About the picture: A dancer’s day is one of extreme self-discipline. As Stephanie describes it, the hours of the day are filled with “sweat, striving for near-perfection, and focus.” The act of tying the hair back into a bun marks the transition point. It means the time to work is at hand. It has, for her, an almost meditative quality.
About the project: Rated PJ is a yearlong photography project that explores the question of what motivates certain people to wake up earlier (or stay up later) than others. What I am hoping to catch a glimpse of in this series of portraits is the transition area where the extraordinary and the everyday meet.
Here are just a few stage shots from Charleston Ballet‘s 2009 Nutcracker performances. It was a wonderful experience, shooting from the wings as these dancers dazzled the audience. Thanks again to Jill and to the entire company for having me there… and for just being the superstars that they are!
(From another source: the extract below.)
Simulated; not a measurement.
{"formula": "Sc2Rh2Zn15", "space_group": "R-3m", "property": "plasma frequency and Fermi velocity", "method": {"name": "r²SCAN", "program": "The DFT code and BoltzTraP2 26.3.1", "known_error": "In our tests on 28 metals, its plasma frequencies missed the measured ones by 13% in the median and were mostly too high, most of all in the magnets Fe and FeSn, at 1.7 and 2.6 times the measured."}, "notes": ["BoltzTraP2 interpolated the bands from 4879 irreducible k-points. The sums over the Fermi surface are at 300 K, without spin–orbit coupling. The plasma frequency is Drude's, unscreened. All electrons are taken to have one mean free path λ, which isn't calculated. Correlations that make electrons heavier are left out."], "values": {"plasma_frequency_eV": 3.33, "rms_fermi_velocity_1e5_m_per_s": 4.65, "resistivity_times_mean_free_path_1e-16_ohm_m2": 22.7, "lowest_plasma_frequency_eV": 3.06, "highest_plasma_frequency_eV": 3.81, "resistivity_times_mean_free_path_along_best_axis_1e-16_ohm_m2": 18.8, "resistivity_times_mean_free_path_along_worst_axis_1e-16_ohm_m2": 25.3}, "structure": {"cell": {"a": 8.8, "c": 12.636}, "sites": [["Sc", "6c", 0, 0, 0.3227], ["Rh", "6c", 0, 0, 0.112], ["Zn", "9d", 0.5, 0, 0.5], ["Zn", "18f", 0.2871, 0, 0], ["Zn", "18h", 0.1632, 0.8368, 0.4811]], "relaxed_in": "r²SCAN", "starting_structure": "a calculated one from the Alexandria database"}, "ground_state": {"method": "r²SCAN", "program": "dft", "energy_above_hull_meV_per_atom": 74, "magnetic_order": "none"}, "notes_on_the_results": {"notes": ["The plasma frequency is 3.06 eV in the ab plane and 3.81 along c, with a root mean square of 3.33. On their own k-mesh, these sums have 0.29 states per eV and atom at the Fermi level.", "The resistivity times λ is 25.3 × 10⁻¹⁶ Ω m² in the ab plane and 18.8 along c, with a harmonic mean of 22.7."]}, "run_times": {"this_property": ["r²SCAN single point with band energies, 15 runs (19 atoms, 175 k-points): from 14 s (bands at 98 k-points) to 3.2 min (bands at 897 k-points) on 16 vCPUs, summing to 22 min.", "BoltzTraP2, band interpolation and Boltzmann transport, 5 runs (19 atoms, 7 bands): from 2 s (44 irreducible k-points) to 18 s (1,794 irreducible k-points) on 4 vCPUs (Intel Xeon), summing to 34 s.", "BoltzTraP2, band interpolation and Boltzmann transport (19 atoms, 7 bands, 4,879 irreducible k-points): 78 s on 32 vCPUs (Intel Xeon).", "Together these used 6.6 vCPU-hours."]}}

Documenting a live performance can be challenging (sending an assistant onto the stage to hold a reflector near someone’s face is a definite no-no) but it is absolutely worth it. You can’t always get the perfect angle (without risking being in sight of the audience, obviously), and you are a bit at the mercy of the stage lighting, so it’s the perfect time to practice being the “branch that bends with the wind,” so to speak.
Use the force, young Jedi (well, that and put on fast glass, up the ISO, and shoot wide open) and you’ll get your shots. Besides, there’s so much positive energy flowing back and forth between the performers and the audience that you can’t help but walk away with a smile!
My grandmother sent me a Barnes & Noble gift card this year for Christmas, inspiring me to purchase Within the Frame: The Journey of Photographic Vision by David duChemin.
It’s a book I very much recommend not only to photographers but to anyone interested in experiencing the world with more awareness and compassion. It does not discuss how to make a photograph so much as why to make a photograph. It is about communicating your personal experience of the world in the images that you share.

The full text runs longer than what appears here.